We generally do not bet on quarters – it is a tough game. A change in assumptions for warranty or accounts receivable allowances could leave even the best estimate off target. A simultaneously announced buyback or acquisition could render the reported results old news before they are even read. That said, there are a number of reasons why we expect weaker results this quarter.
While we will be ‘surprised’ if results do not disappoint, we are not ‘in’ CAT for this quarter’s results. Rather we are focused on the long-term down-cycle in resources-related capital spending. In the long run, resources-related capital spending requires rising commodity prices to remain far above maintenance-type levels. Currently, resource-related capital spending is well above the levels needed to support long-term demand growth.
CAT Inventories: CAT has guided flat company level inventories for 2H 2013, meaning that inventory levels at year end should be roughly the same as at the end of 2Q 2013, as we understand it. However, in the third quarter “inventory could come down some as we have many of our Northern Hemisphere facilities take vacation shutdowns during the months of July and August.” The company level inventory headwind should have continued into 3Q 2013, but consensus doesn’t seem to reflect it. Dealer inventories are also expected to decline through 2H 2013.
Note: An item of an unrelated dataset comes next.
7.07, 30.67], [-3.9, 9.31, 29.97], [-4.46, 7.07, 28.33], [-3.9, 9.32, 27.49], [-6.13, 8.68, 26.68], [-3.9, 9.32, 25.05], [-2.8, -2.9, 24.3], [-4.47, 7.07, 23.58], [-2.9, -2.99, 21.84], [-4.5, 7.14, 21.14], [-3.89, 9.36, 21.93], [-7.8, 1.92, 31.55], [-6.13, 0.31, 30.67], [-5.57, 2.56, 29.97], [-6.13, 0.31, 28.33], [-5.57, 2.57, 27.49], [-7.8, 1.92, 26.68], [-5.57, 2.57, 25.05], [-7.79, 1.91, 24.3], [-6.12, 0.31, 23.45], [-7.69, 1.88, 21.84], [-6.12, 0.28, 20.92], [-5.48, 2.64, 20.63], [-3.35, 11.57, 31.55], [-10.03, 1.28, 30.67], [-9.48, 3.52, 29.97], [-10.03, 1.28, 28.33], [-9.47, 3.53, 27.49], [-3.34, 11.58, 26.68], [-9.47, 3.53, 25.05], [-11.7, 2.89, 24.21], [-10.01, 1.28, 23.44], [-0.01, -0.01, 21.67], [-9.98, 1.39, 20.93], [-9.53, 3.54, 21.93], [-3.9, 0.95, 31.55], [-2.23, -0.65, 30.67], [-1.67, 1.59, 29.97], [-2.23, -0.65, 28.33], [-1.67, 1.6, 27.49], [-3.9, 0.96, 26.68], [-1.67, 1.6, 25.05], [-3.89, 0.95, 24.27], [-2.25, -0.67, 23.44], [-3.96, 0.96, 21.8], [-2.17, -0.75, 20.93], [-1.66, 1.56, 21.94], [-8.92, 5.78, 31.55], [-7.24, 4.17, 30.67], [-6.69, 6.42, 29.97], [-7.25, 4.18, 28.33], [-6.69, 6.43, 27.49], [-8.92, 5.78, 26.68], [-6.69, 6.43, 25.05], [-8.92, 5.78, 24.28], [-7.24, 4.17, 23.57], [-5.55, -5.76, 21.8], [-7.3, 4.12, 21.13], [-6.68, 6.31, 20.63], [-1.12, 3.85, 31.55], [-7.8, -6.45, 30.67], [-7.25, -4.2, 29.97], [-7.8, -6.44, 28.33], [-7.24, -4.19, 27.49], [-1.11, 3.85, 26.68], [-7.24, -4.19, 25.05], [-9.46, -4.82, 24.3], [-7.81, -6.42, 23.44], [-1.16, 3.98, 21.84], [-7.94, -6.45, 20.92], [-7.28, -4.21, 21.53], [-5.02, 4.82, 31.55], [-3.34, 3.21, 30.67], [-2.79, 5.45, 29.97], [-3.35, 3.21, 28.33], [-2.78, 5.46, 27.49], [-5.02, 4.82, 26.68], [-2.79, 5.46, 25.05], [-5.01, 4.82, 24.33], [-3.34, 3.22, 23.57], [-5.03, 4.82, 21.88], [-3.28, 3.2, 21.13], [-2.91, 5.52, 20.63]], "relaxed_positions_A": [[-6.69, -3.86, 6.85], [-6.69, -5.79, 7.29], [-5.02, -4.83, 9.07], [-6.69, -3.86, 10.28], [-6.69, -5.79, 11.68], [-5.02, -4.83, 13.06], [-6.68, -3.88, 14.29], [-6.66, -5.8, 15.96], [-4.91, -4.85, 16.54], [-6.6, -5.73, 18.3], [-4.98, -4.72, 18.54], [-8.36, -0.96, 6.85], [-8.36, -2.9, 7.29], [-6.69, -1.93, 9.07], [-8.36, -0.97, 10.28], [-8.36, -2.9, 11.68], [-6.69, -1.93, 13.06], [-8.37, -0.96, 14.29], [-8.36, -2.93, 15.93], [-6.69, -1.93, 16.47], [-8.29, -2.96, 18.18], [-6.69, -1.93, 18.59], [-10.03, 1.93, 6.85], [-10.03, -0.0, 7.29], [-8.36, 0.97, 9.07], [-10.03, 1.93, 10.28], [-10.03, 0.0, 11.68], [-8.36, 0.97, 13.06], [-10.04, 1.94, 14.27], [-10.06, -0.02, 15.96], [-8.41, 1.02, 16.53], [-10.03, -0.11, 18.3], [-8.41, 0.97, 18.61], [-5.02, -0.96, 6.85], [-5.01, -2.9, 7.29], [-3.35, -1.93, 9.07], [-5.02, -0.97, 10.28], [-5.02, -2.9, 11.68], [-3.34, -1.93, 13.06], [-5.0, -0.95, 14.29], [-4.99, -2.88, 15.93], [-3.28, -1.91, 16.53], [-5.0, -2.8, 18.18], [-3.32, -1.9, 18.61], [-6.69, 1.93, 6.85], [-6.69, -0.0, 7.29], [-5.02, 0.97, 9.07], [-6.69, 1.93, 10.28], [-6.69, 0.0, 11.68], [-5.02, 0.97, 13.06], [-6.68, 1.96, 14.29], [-6.72, 0.02, 15.93], [-5.05, 1.07, 16.54], [-6.78, -0.03, 18.18], [-5.13, 0.94, 18.54], [-8.36, 4.83, 6.85], [-8.36, 2.9, 7.29], [-6.69, 3.86, 9.07], [-8.36, 4.83, 10.28], [-8.36, 2.9, 11.68], [-6.69, 3.86, 13.06], [-8.34, 4.83, 14.3], [-8.36, 2.93, 15.93], [-6.64, 3.94, 16.6], [-8.37, 2.92, 18.4], [-6.75, 3.97, 18.61], [-3.34, 1.93, 6.85], [-3.34, -0.0, 7.29], [-1.67, 0.97, 9.07], [-3.35, 1.93, 10.28], [-3.34, 0.0, 11.68], [-1.67, 0.97, 13.06], [-3.35, 1.95, 14.29], [-3.35, 0.03, 15.96], [-1.66, 0.96, 16.57], [-3.44, 0.04, 18.3], [-1.71, 0.94, 18.7], [-5.02, 4.83, 6.85], [-5.01, 2.9, 7.29], [-3.35, 3.86, 9.07], [-5.02, 4.83, 10.28], [-5.02, 2.9, 11.68], [-3.34, 3.86, 13.06], [-5.01, 4.83, 14.28], [-5.05, 2.93, 15.78], [-3.44, 3.86, 16.6], [-5.16, 2.86, 18.79], [-3.41, 3.76, 18.61], [-6.69, 7.72, 6.85], [-6.69, 5.79, 7.29], [-5.02, 6.76, 9.07], [-6.69, 7.72, 10.28], [-6.69, 5.79, 11.68], [-5.02, 6.76, 13.06], [-6.66, 7.71, 14.29], [-6.65, 5.8, 15.78], [-4.97, 6.68, 16.6], [-6.65, 5.93, 18.79], [-4.9, 6.75, 18.61], [-8.36, -6.76, 6.85], [-11.7, 2.9, 7.29], [-10.03, 3.86, 9.07], [-8.36, -6.76, 10.28], [0.0, 0.0, 11.68], [-10.03, 3.86, 13.06], [-8.36, -6.77, 14.27], [-0.0, -0.0, 15.93], [-10.04, 3.85, 16.57], [-0.0, -0.0, 18.49], [-10.04, 3.9, 18.7], [-1.67, 4.83, 6.85], [-1.67, 2.9, 7.29], [-8.36, -4.83, 9.07], [-1.67, 4.83, 10.28], [-1.67, 2.9, 11.68], [-8.36, -4.83, 13.06], [-1.69, 4.82, 14.29], [-1.71, 2.88, 15.93], [-8.38, -4.9, 16.53], [-1.69, 2.88, 18.4], [-8.35, -4.87, 18.61], [-3.34, 7.72, 6.85], [-3.34, 5.79, 7.29], [-10.03, -1.93, 9.07], [-3.35, 7.72, 10.28], [-3.34, 5.79, 11.68], [-10.03, -1.93, 13.06], [-3.35, 7.71, 14.3], [-3.36, 5.75, 15.78], [-10.11, -2.02, 16.54], [-3.25, 5.68, 18.79], [-9.96, -2.02, 18.54], [-1.67, -0.96, 6.85], [-5.01, 8.69, 7.29], [-3.35, 9.65, 9.07], [-1.67, -0.97, 10.28], [-5.02, 8.69, 11.68], [-3.34, 9.65, 13.06], [-1.66, -0.96, 14.27], [-4.99, 8.66, 15.93], [-3.35, 9.66, 16.57], [-5.0, 8.68, 18.4], [-3.31, 9.64, 18.7], [-6.7, -1.94, 31.58], [-5.02, -3.54, 30.7], [-4.46, -1.3, 30.0], [-5.02, -3.54, 28.36], [-4.46, -1.29, 27.52], [-6.69, -1.93, 26.71], [-4.46, -1.29, 25.07], [-6.69, -1.93, 24.33], [-5.04, -3.54, 23.47], [-6.69, -1.94, 21.85], [-5.05, -3.56, 20.97], [-4.45, -1.3, 21.54], [-2.24, 7.72, 31.58], [-8.92, -2.58, 30.7], [-8.37, -0.33, 30.0], [-8.92, -2.58, 28.36], [-8.36, -0.32, 27.52], [-2.23, 7.72, 26.71], [-8.36, -0.32, 25.07], [-10.59, -0.98, 24.3], [-8.91, -2.55, 23.47], [-2.23, 7.72, 21.79], [-8.92, -2.55, 20.97], [-8.36, -0.31, 21.53], [-6.14, 8.68, 31.58], [-4.46, 7.07, 30.7], [-3.91, 9.32, 30.0], [-4.46, 7.08, 28.36], [-3.9, 9.33, 27.52], [-6.13, 8.69, 26.71], [-3.91, 9.33, 25.07], [-2.81, -2.91, 24.32], [-4.47, 7.07, 23.63], [-2.89, -2.94, 21.83], [-4.51, 7.13, 21.21], [-3.93, 9.39, 22.04], [-7.81, 1.93, 31.58], [-6.13, 0.32, 30.7], [-5.58, 2.56, 30.0], [-6.14, 0.32, 28.36], [-5.58, 2.57, 27.52], [-7.81, 1.93, 26.71], [-5.58, 2.57, 25.07], [-7.78, 1.92, 24.32], [-6.12, 0.3, 23.47], [-7.72, 1.86, 21.83], [-6.11, 0.3, 20.97], [-5.44, 2.66, 20.62], [-3.35, 11.58, 31.58], [-10.04, 1.28, 30.7], [-9.48, 3.53, 30.0], [-10.04, 1.28, 28.36], [-9.48, 3.54, 27.52], [-3.35, 11.58, 26.71], [-9.48, 3.54, 25.07], [-11.71, 2.9, 24.24], [-10.01, 1.26, 23.43], [-0.0, -0.01, 21.57], [-9.99, 1.34, 20.93], [-9.53, 3.48, 22.02], [-3.91, 0.96, 31.58], [-2.23, -0.65, 30.7], [-1.68, 1.6, 30.0], [-2.24, -0.65, 28.36], [-1.67, 1.61, 27.52], [-3.91, 0.96, 26.71], [-1.68, 1.61, 25.07], [-3.92, 0.97, 24.31], [-2.26, -0.65, 23.43], [-3.91, 0.96, 21.79], [-2.2, -0.71, 20.94], [-1.61, 1.59, 22.02], [-8.92, 5.79, 31.58], [-7.25, 4.18, 30.7], [-6.69, 6.42, 30.0], [-7.25, 4.18, 28.36], [-6.69, 6.43, 27.52], [-8.92, 5.79, 26.71], [-6.69, 6.43, 25.07], [-8.91, 5.8, 24.31], [-7.24, 4.18, 23.63], [-5.58, -5.79, 21.8], [-7.28, 4.11, 21.2], [-6.68, 6.27, 20.62], [-1.12, 3.86, 31.58], [-7.81, -6.44, 30.7], [-7.25, -4.2, 30.0], [-7.81, -6.44, 28.36], [-7.25, -4.19, 27.52], [-1.12, 3.86, 26.71], [-7.25, -4.19, 25.07], [-9.48, -4.8, 24.32], [-7.8, -6.41, 23.43], [-1.11, 3.96, 21.83], [-7.88, -6.43, 20.93], [-7.27, -4.2, 21.53], [-5.02, 4.82, 31.58], [-3.35, 3.21, 30.7], [-2.79, 5.46, 30.0], [-3.35, 3.22, 28.36], [-2.79, 5.47, 27.52], [-5.02, 4.82, 26.71], [-2.79, 5.47, 25.07], [-5.02, 4.82, 24.32], [-3.34, 3.22, 23.63], [-5.02, 4.83, 21.87], [-3.27, 3.22, 21.21], [-2.93, 5.54, 20.62]], "largest_force_eV_per_A": 0.055}, "notes_on_the_results": {"warnings": ["Zr₃Al₃C₅ has few states at its Fermi level, which its faces, strain or doping can therefore move, and it's calculated without spin–orbit coupling.", "The joined cell has rearranged, moving an atom of H in LaH₂ by 1.9 Å, and another search could end elsewhere."]}, "run_times": ["structure search with the learned potential PET-MAD and D3 (251 atoms): 717 s on 16 vCPUs (AMD EPYC).", "r²SCAN+rVV10 relaxation of a slab in our DFT code, 5 runs (108 to 251 atoms): 98 to 416 s each on 16 vCPUs (AMD EPYC, Intel Xeon).", "r²SCAN+rVV10 single point of a slab in our DFT code, 2 runs (251 atoms): 540 to 673 s each on 60 vCPUs (Intel Xeon).", "r²SCAN+rVV10 single point of a slab in our DFT code, 3 runs (108 to 143 atoms): 117 to 135 s each on 16 vCPUs (AMD EPYC)."]}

Can CAT Get To $6.50? That inventory outlook intersects poorly with the implied margin in current guidance. Here is what we wrote on 8/9/2013 - our view is unchanged:
To hit guidance, CAT’s margins in 2H would need to improve ~30% vs. 1H with NEGATIVE MIX and NEGATIVE PRICING in Construction Industries and Resource Industries. Sure, that might happen – and 795F Trucks might fly. As we have written repeatedly – CAT is letting us down easy (gradually) and we have a tough time getting to $6.00 in 2013 EPS. This is just a rough sketch of guidance - not what we expect, which we published here.
Current consensus has margins at about 11.5% in the back half of the year, which would also represent a substantial and unlikely improvement in profitability from 1H. Given the expectation of continued inventory reduction in 3Q, we are not sure why consensus expects margins to expand. A guide down seems quite likely.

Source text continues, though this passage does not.